Bottom line, this walk is hard. In a
lot of ways it’s more difficult than I expected. Day three through
five were tough. Physically the third day was the hardest, my
blisters were huge by that point, and each step sent waves of pain
through my body. It didn’t matter how well I triaged my foot wounds,
every time my shoe connected with the pavement I was not a happy
camper. We were walking through a national reserve so there were
also no people to talk with. I was frustrated! Why were we walking
through Swaziland? What was the point of this whole thing?
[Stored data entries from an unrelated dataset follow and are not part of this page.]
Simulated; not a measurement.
{"formula": "K3GaTe3", "space_group": "P2_1/c", "property": "band gap under pressure", "method": {"name": "r²SCAN+rVV10, from cells of slightly less and more volume with the shape and atoms relaxed, at 0 K", "program": "dft", "known_error": "In our tests of r²SCAN on nine mostly stiff crystals without moments, the gap's dE/d ln V was on average 1.0 eV from the measured one and its dE/dP 7 meV per GPa, though a soft crystal's error per GPa can be many times that."}, "notes": ["The slopes leave out spin–orbit coupling, which can change them.", "The remaining notes are on the crystal's structure and ground state.", "The gap in r²SCAN+rVV10 is typically 20 to 30% too narrow, by our tests.", "With spin–orbit coupling a gap in r²SCAN+rVV10 is usually too narrow, so it needn't be nearer the real one than the gap without."], "caution": "Some of these results are doubtful; see the notes after them.", "values": {"gap_slope_with_pressure_meV_per_GPa": -42.6, "gap_slope_with_log_volume_eV": 0.6, "least_direct_gap_slope_with_log_volume_eV": 1.94, "hydrostatic_bulk_modulus_GPa": 14.1}, "structure": {"cell": {"a": 8.566, "b": 13.507, "c": 11.19, "beta": 127.26}, "sites": [["K", "4e", 0.1214, 0.1876, 0.4106], ["K", "4e", 0.3357, 0.5948, 0.1012], ["K", "4e", 0.3585, 0.6117, 0.5241], ["Ga", "4e", 0.066, 0.5659, 0.6664], ["Te", "4e", 0.1354, 0.0596, 0.7309], ["Te", "4e", 0.1656, 0.1116, 0.13], ["Te", "4e", 0.3604, 0.6888, 0.8177]], "relaxed_in": "r²SCAN+rVV10", "starting_structure": "a calculated one from the Materials Project"}, "ground_state": {"method": "r²SCAN+rVV10", "program": "dft", "energy_above_hull_meV_per_atom": 5, "band_gap_eV": 1.84, "band_gap_with_spin_orbit_eV": 1.71, "magnetic_order": "none"}, "notes_on_the_results": {"notes": ["With 2% less and more volume (steps of 0.02 in ln V), and the shape and atoms relaxed, the pressure changes by +0.30 and −0.26 GPa, which is a bulk modulus of 14.1 GPa. Each 1% of volume changes a by 0.31%, b by 0.61% and c by 0.11%, and the angles too.", "The r²SCAN+rVV10 gap changes by −13 meV when squeezed and by +11 meV when stretched, so dE/d ln V is 0.60 eV and dE/dP is −42.6 meV per GPa.", "The least direct gap changes by −41 meV when squeezed and by +36 meV when stretched, so its dE/d ln V is 1.94 eV and its dE/dP is −137.4 meV per GPa.", "Its elastic constants didn't settle whether the structure is mechanically stable, and these results are for it with its symmetry kept.", "A slope of under 1 eV in the volume is within the method's error, so even its sign is unsure.", "The remaining notes are on the crystal's structure and ground state.", "The crystal lies 5 meV per atom above another structure of this formula, one from Alexandria in space group Cmce.", "The ground state's band edges weren't searched for again with spin–orbit coupling, so its gap with that may be too wide."]}, "run_times": {"this_property": ["r²SCAN+rVV10 relaxation in a fixed cell, 9 runs (28 atoms, 48 k-points): from 41 s (1 step) to 2.6 min (4 steps) on 16 vCPUs, summing to 14 min.", "r²SCAN+rVV10 single point with band energies, 3 runs (28 atoms): from 22 s (12 k-points, bands at 24 k-points) to 25 s (12 k-points, bands at 23 k-points) on 16 vCPUs, summing to 71 s.", "Together these used 4.0 vCPU-hours."]}}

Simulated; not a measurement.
{"formula": "BeO", "space_group": "F-43m", "property": "large polarons", "method": {"name": "r²SCAN, by Fröhlich's model and Feynman's solution of it, from the band masses, the Born charges and the vibrations at Γ", "program": "dft", "known_error": "In our tests on six simple semiconductors and halides, the electrons' coupling lay within 20% of the value that follows from measurements in five (listed by Devreese, arXiv:cond-mat/0004497) and was half of it in CuCl (whose measured phonon we took from memory), and holes, edges of d or f bands and compounds of Pb, Bi or Po weren't tested."}, "notes": ["Masses are in electron masses, at the polar phonons' energy from each band edge, and α is the Fröhlich coupling. The model leaves out short-range forces, which can trap a carrier whatever its α.", "The remaining notes are on the crystal's structure and ground state.", "The gap in r²SCAN is typically 20 to 30% too narrow, by our tests."], "caution": "The crystal's structure or ground state is in some doubt; see the notes after the results.", "values": {"electron_frohlich_coupling": 1.34, "electron_polaron_binding_meV": 187, "electron_polaron_mass_m_e": 0.61, "hole_frohlich_coupling": 2.49, "hole_polaron_binding_meV": 353, "hole_polaron_mass_m_e": 2.9, "mean_longitudinal_polar_phonon_meV": 137}, "structure": {"cell": {"a": 3.796}, "sites": [["Be", "4a", 0, 0, 0], ["O", "4c", 0.25, 0.25, 0.25]], "relaxed_in": "r²SCAN", "starting_structure": "a calculated one from the Alexandria database"}, "ground_state": {"method": "r²SCAN", "program": "dft", "energy_above_hull_meV_per_atom": 7, "magnetic_order": "none"}, "notes_on_the_results": {"notes": ["ε∞ is 2.96 and ε₀ is 6.86, and 1/ε∞ − 1/ε₀, as a mean over directions, is 0.193. The longitudinal polar modes that screen most lie at about 137 meV.", "Electrons, at X: the conductivity mass is 0.48, and α uses ⟨√m⟩² = 0.49. Summed over the polar modes, α is 1.34, and with a mean phonon of 137 meV the length √(ħ/2mω) is 7.6 Å. The polaron is bound by 187 meV, and its mass is 0.61.", "Holes, at Γ: the conductivity mass is 1.6, and α uses ⟨√m⟩² = 1.7, over 3 bands. Summed over the polar modes, α is 2.49, and with a mean phonon of 137 meV the length √(ħ/2mω) is 4.1 Å. That is only a few atomic spacings, so the model's values are rough, and the carrier may well trap itself and hop. The polaron is bound by 353 meV, and its mass is 2.9. With the band's anisotropy, the coupling is taken to add to the polaron's mass as α = 2.77 would in a round band. The bands' mixing, which is left out, would make the polaron heavier. By direction and band, the masses run from about 0.39 to 7.4 or more, so one mass stands for them only roughly.", "The remaining notes are on the crystal's structure and ground state.", "The crystal lies 7 meV per atom above another structure of this formula, a measured one (COD 9008861) in space group P6_3mc."]}, "run_times": {"this_property": ["r²SCAN DFPT Γ-point phonons, permittivity and Born charges with their ground state (2 atoms, 9×9×9 k-mesh, further k-points of its own for the field's response): 6 s on 4 vCPUs (AMD EPYC).", "r²SCAN single point with band energies, 2 runs (2 atoms, 9×9×9 k-mesh): 4 s (bands at 56 k-points) and 5 s (bands at 49 k-points) on 4 vCPUs (AMD EPYC).", "Together these used 60 vCPU-seconds."]}}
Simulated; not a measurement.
{"formula": "CaAu2Al", "space_group": "Pnma", "property": "plasma frequency and Fermi velocity", "method": {"name": "r²SCAN", "program": "The DFT code and BoltzTraP2 26.3.1", "known_error": "In our tests on 28 metals, its plasma frequencies missed the measured ones by 13% in the median and were mostly too high, most of all in the magnets Fe and FeSn, at 1.7 and 2.6 times the measured."}, "notes": ["BoltzTraP2 interpolated the bands from 1881 irreducible k-points. The sums over the Fermi surface are at 300 K, without spin–orbit coupling. The plasma frequency is Drude's, unscreened. All electrons are taken to have one mean free path λ, which isn't calculated. Correlations that make electrons heavier are left out."], "structure": {"cell": {"a": 7.534, "b": 7.088, "c": 6.123}, "sites": [["Ca", "4c", 0.0213, 0.25, 0.1553], ["Au", "8d", 0.1813, 0.0515, 0.5776], ["Al", "4c", 0.3723, 0.25, 0.8493]], "relaxed_in": "r²SCAN", "starting_structure": "a calculated one from the Open Quantum Materials Database"}, "values": {"plasma_frequency_eV": 3.88, "rms_fermi_velocity_1e5_m_per_s": 6.32, "resistivity_times_mean_free_path_1e-16_ohm_m2": 21.8, "lowest_plasma_frequency_eV": 2.91, "highest_plasma_frequency_eV": 4.87, "resistivity_times_mean_free_path_along_best_axis_1e-16_ohm_m2": 14.5, "resistivity_times_mean_free_path_along_worst_axis_1e-16_ohm_m2": 33.7}, "ground_state": {"method": "r²SCAN", "program": "dft", "energy_above_hull_meV_per_atom": 7, "magnetic_order": "none"}, "notes_on_the_results": {"notes": ["The plasma frequency is 4.87 eV along b, 3.60 along c and 2.91 along a, with a root mean square of 3.88. On their own k-mesh, these sums have 0.30 states per eV and atom at the Fermi level.", "The resistivity times λ is 14.5 × 10⁻¹⁶ Ω m² along b, 25.5 along c and 33.7 along a, with a harmonic mean of 21.8.", "The remaining notes are on the crystal's structure and ground state.", "The crystal lies 7 meV per atom above another structure of this formula, one from our own calculations in space group Pnma too but with its atoms arranged differently."]}, "run_times": {"this_property": ["r²SCAN single point with band energies, 7 runs (16 atoms, 150 k-points): from 37 s (bands at 54 k-points) to 2.5 min (bands at 320 k-points) on 4 vCPUs (Intel Xeon), summing to 10 min.", "r²SCAN single point with band energies (16 atoms, 150 k-points, bands at 728 k-points): 4 s on one H100 GPU.", "r²SCAN single point with band energies, 3 runs (16 atoms, 150 k-points, bands at 627 k-points): 36 to 50 s each on 16 vCPUs, summing to 2.2 min.", "BoltzTraP2, band interpolation and Boltzmann transport, 5 runs (16 atoms): from 4 s (8 bands, 54 irreducible k-points) to 22 s (10 bands, 1,881 irreducible k-points) on 4 vCPUs (Intel Xeon), summing to 45 s.", "Together these used 80 vCPU-minutes and 4 s of an H100."]}}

Day four and five were more mentally
tough. Right before stepping on the plane I sent out a very quick
e-mail to my contacts list. I overviewed the parts of the trip I was
doing and asked people to pray specifically for certain things. One
of my College Professors, who I greatly respect, sent an e-mail back
saying that what I was doing sounded like missionary tourism. I
reread what I had sent out and realized that in a way he was right,
in my haste to get something out before my row was called to board, I
didn’t express my heart for this trip well. His e-mail combined with
other questions about the walk were ruminating in my head with every
painful step.
It was really bothering me that I
didn’t have the perfect mission statement for the walk, or even a
great answer for why we were walking across Swaziland. If put on the
spot I could come up with lots of things that sounded good, but
frustration and pain made me want to punch trite platitudes in the
face.
While walking I though a lot about what
I want to see Steps Over Swaziland become. Ultimately, I desire that
this endeavor tap into the beautiful spirit of hope that the Swazi
people have. They carry on despite the devastating losses that
HIV/AIDS has inflicted on this nation. So many families here have
lost Fathers, Mothers, Brothers, Sisters and Children. When an
entire generation is decimated; platitudes crumble like a house built
on the sand and all the nice words in the world fall painfully flat.
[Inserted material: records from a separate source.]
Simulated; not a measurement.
{"formula": "Sc6Ir5Sn", "space_group": "Immm", "property": "plasma frequency and Fermi velocity", "method": {"name": "r²SCAN", "program": "The DFT code and BoltzTraP2 26.3.1", "known_error": "In our tests on 28 metals, its plasma frequencies missed the measured ones by 13% in the median and were mostly too high, most of all in the magnets Fe and FeSn, at 1.7 and 2.6 times the measured."}, "notes": ["BoltzTraP2 interpolated the bands from 1173 irreducible k-points. The sums over the Fermi surface are at 300 K, without spin–orbit coupling. The plasma frequency is Drude's, unscreened. All electrons are taken to have one mean free path λ, which isn't calculated. Correlations that make electrons heavier are left out."], "values": {"plasma_frequency_eV": 3.49, "rms_fermi_velocity_1e5_m_per_s": 4.48, "resistivity_times_mean_free_path_1e-16_ohm_m2": 19.6, "lowest_plasma_frequency_eV": 3.22, "highest_plasma_frequency_eV": 3.76, "resistivity_times_mean_free_path_along_best_axis_1e-16_ohm_m2": 15.7, "resistivity_times_mean_free_path_along_worst_axis_1e-16_ohm_m2": 23.5}, "structure": {"cell": {"a": 4.613, "b": 6.55, "c": 13.862}, "sites": [["Sc", "4g", 0, 0.2343, 0], ["Sc", "8l", 0, 0.2572, 0.3277], ["Ir", "2b", 0, 0.5, 0.5], ["Ir", "4i", 0, 0, 0.1673], ["Ir", "4j", 0.5, 0, 0.3355], ["Sn", "2c", 0.5, 0.5, 0]], "relaxed_in": "r²SCAN", "starting_structure": "a calculated one from the Alexandria database"}, "ground_state": {"method": "r²SCAN", "program": "dft", "energy_above_hull_meV_per_atom": 76, "magnetic_order": "none"}, "notes_on_the_results": {"notes": ["The plasma frequency is 3.76 eV along b, 3.46 along c and 3.22 along a, with a root mean square of 3.49. On their own k-mesh, these sums have 0.40 states per eV and atom at the Fermi level.", "The resistivity times λ is 15.7 × 10⁻¹⁶ Ω m² along b, 21.4 along c and 23.5 along a, with a harmonic mean of 19.6."]}, "run_times": {"this_property": ["r²SCAN single point with band energies, 8 runs (12 atoms, 192 k-points): from 11 s (bands at 66 k-points) to 29 s (bands at 587 k-points) on 16 vCPUs, summing to 2.7 min.", "BoltzTraP2, band interpolation and Boltzmann transport, 4 runs (12 atoms, 7 bands): from 3 s (66 irreducible k-points) to 9 s (1,173 irreducible k-points) on 4 vCPUs (Intel Xeon), summing to 21 s.", "Together these used 45 vCPU-minutes."]}}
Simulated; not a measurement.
{"formula": "TbNiGa", "space_group": "Pnma", "property": "electric field gradients and quadrupole couplings", "method": {"name": "r²SCAN", "program": "our DFT code", "known_error": "In our tests on 74 crystals, 83 quadrupole couplings of various elements lay typically 10% from the measured ones, and within 25% four times in five, though small ones can be far off."}, "notes": ["The gradients are for atoms at rest. Vzz is the tensor's principal value of largest size. A coupling is the size of eQVzz/h, for the isotope's tabulated quadrupole moment Q (Stone, IAEA, INDC(NDS)-0833, 2021).", "The gradient at Ni is less sure than the known error says. In our repeats of gradients over 0.3 × 10²¹ V/m² that passed our other checks, our DFT code's and VASP's sizes differed by over a quarter at 17 of 48 sites of Ni and 12 of 44 of Ir, against 4% of all others.", "In our tests on five metals of lanthanides with 4f in the core, each relaxed in both codes, our DFT code's and VASP's gradients at atoms other than the lanthanide and Pt differed by up to a quarter, and small ones and their asymmetries by more.", "Any hyperfine field from the 4f moments of Tb is left out.", "The remaining notes are on the crystal's structure and ground state.", "Tb is calculated as trivalent, with its 4f electrons held in the core, so their moment and levels are left out. Its PAW file is pslibrary's, regenerated with an added f projector that was set by agreement with VASP."], "caution": "Some of these results are doubtful; see the notes after them.", "values": {"sites": {"Tb": {"Vzz_1e21_V_per_m2": null}, "Ni": {"Vzz_1e21_V_per_m2": 4.51, "asymmetry": 0.38, "isotope": "61Ni", "quadrupole_coupling_size_MHz": 17.7, "highest_NQR_line_MHz": 9.05}, "Ga": {"Vzz_1e21_V_per_m2": 5.19, "asymmetry": 0.07, "Vzz_axis": "along a (towards a neighbouring Ni)", "isotope": "69Ga", "quadrupole_coupling_size_MHz": 21.5, "highest_NQR_line_MHz": 10.7}}}, "structure": {"cell": {"a": 6.873, "b": 4.297, "c": 7.222}, "sites": [["Tb", "4c", 0.0205, 0.25, 0.1959], ["Ni", "4c", 0.2952, 0.25, 0.9081], ["Ga", "4c", 0.1765, 0.25, 0.5805]], "relaxed_in": "r²SCAN", "starting_structure": "a calculated one from the Materials Project"}, "ground_state": {"method": "r²SCAN", "program": "our DFT code", "energy_above_hull_meV_per_atom": 0, "magnetic_order_without_4f_moments": "none"}, "notes_on_the_results": {"notes": ["In 10²¹ V/m², Vzz comes out as +6.48 (asymmetry 0.42) at Tb. That isn't given as a value, since the 4f electrons are frozen as a round shell, which leaves out their own gradient.", "Among the atoms of Ga, Vzz lies along 2 different directions.", "By Löwdin's projections, Ga's p orbital along the axis of Vzz holds 0.81 electrons, and the two across it 0.88 each on average. These counts move charge from anions to cations, so they compare only between sites with like neighbours, and to about 0.03 electron. In our tests an imbalance of under 0.2 electron followed the gradient poorly.", "At Ni, a coarser mesh of k-points may change the gradient by up to a quarter, or by 0.04 × 10²¹ V/m² where it is small.", "The remaining notes are on the crystal's structure and ground state.", "Learned potentials relaxed some other structures of this formula and put them higher, and DFT didn't calculate them, so one may still be lower."]}, "run_times": {"this_property": ["Our DFT code, r²SCAN single point with electric field gradients (12 atoms, 924 k-points): 24 s on 16 vCPUs (AMD EPYC).", "Our DFT code, r²SCAN single point with electric field gradients (12 atoms, 400 k-points): 39 s on 4 vCPUs (AMD EPYC).", "Our DFT code, r²SCAN single point (12 atoms, 400 k-points): 59 s on 4 vCPUs (AMD EPYC).", "Together these used 13 vCPU-minutes."]}}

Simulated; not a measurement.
{"formula": "Ba2N2Te", "space_group": "C2/c", "property": "magnetic ground state among collinear orders", "method": {"name": "r²SCAN+rVV10", "program": "dft", "known_error": "On insulators without a U in our tests, it told rightly whether a magnet has a net moment or is an antiferromagnet in 124 of 135, missed measured ordered moments by 0.4 μB on average, and gave an order to 9 of 22 that really have none. Its competing phases and elements may have used any of our builds. Put on one zero, their energies agreed within 0.13 meV per atom in nine of ten, but about one magnetic run in fifty ended in another state."}, "notes": ["The moments are spins alone, and a site's is that within a sphere whose radius is about 0.4 of its atom's shortest bond.", "The values with spin–orbit coupling rest on a further run, with no atom moved and the spins started along c. All the others leave it out."], "caution": "Some of these results are doubtful; see the notes after them.", "values": {"magnetic_order": "antiferromagnetic", "kind_of_order_is_decided_in_this_method": true, "net_moment_μB_per_formula_unit": 0.0, "site_moments_μB": {"N": [0.24, -0.24]}, "with_spin_orbit": {"sizes_of_spin_moments_μB": {"N": 0.24}}, "without_it_on_the_same_k_points": {"sizes_of_spin_moments_μB": {"N": 0.24}}, "list_of_orders": [{"order": "the ground state's order (spins opposed in all of the N–N pairs at 3.85 Å, half at 4.18 Å, half at 7.22 Å and none at 7.42 Å)", "energy_meV_per_magnetic_atom": -56}, {"order": "spins opposed in all of the N–N pairs at 3.85 Å, half at 4.18 Å, half at 7.22 Å and all at 7.42 Å", "energy_meV_per_magnetic_atom": -55}, {"order": "spins opposed in none of the N–N pairs at 3.85 Å, all at 4.18 Å, none at 7.22 Å and none at 7.42 Å", "energy_meV_per_magnetic_atom": -1.4}, {"order": "spins opposed in none of the N–N pairs at 3.85 Å, all at 4.18 Å, all at 7.22 Å and none at 7.42 Å", "energy_meV_per_magnetic_atom": 0.0}, {"order": "parallel spins", "energy_meV_per_magnetic_atom": 0}]}, "structure": {"cell": {"a": 15.527, "b": 4.64, "c": 7.941, "beta": 101.88}, "sites": [["Ba", "8f", 0.1413, 0.2161, 0.1394], ["N", "8f", 0.2312, 0.3524, 0.5263], ["Te", "4e", 0, 0.7195, 0.25]], "relaxed_in": "r²SCAN+rVV10", "starting_structure": "a calculated one from the Alexandria database"}, "ground_state": {"method": "r²SCAN+rVV10", "program": "dft", "energy_above_hull_meV_per_atom": 78}, "notes_on_the_results": {"notes": ["By their coarse meshes of k-points, the list's energies can be several meV off.", "Spins are parallel out to 1.23 Å, and opposed in all of the N–N pairs at 3.77 Å and in half at 4.18 Å.", "This is the lowest state found from seven collinear starts. The list's distances and energies, per N, are from rougher runs with fewer k-points, on the structure relaxed from parallel spins. With the two compared states relaxed and with the full k-points, this state lies 59 meV per N below parallel spins. The list leaves out further states, from +2.9 up. In the list, the states at −1.4, 0.0 and 0 are metals.", "In its magnetic order, a distortion shifts atoms by up to 0.01 Å, which is averaged out in the structure that is given.", "Where a spin is spread over several atoms, as here, the gap in r²SCAN+rVV10 was typically about half of HSE06's in our tests."]}}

Despite the tide of emotions swirling
in me I kept walking. My focus was on putting one sore, blistered
foot in front of the other. I pressed on because, no matter what I
feel, I believe in a God whose love only gets stronger and more
consistent when my shallow hope and uncoordinated attempts to help
run dry. God loves the Swazi people more than I can conceive.
That’s the beauty of Jesus, when we are done, completely emptied, and
have no hope left he doesn’t leave. Instead, He defies the odds,
conquers death, and explodes on to the scene bringing beautiful life.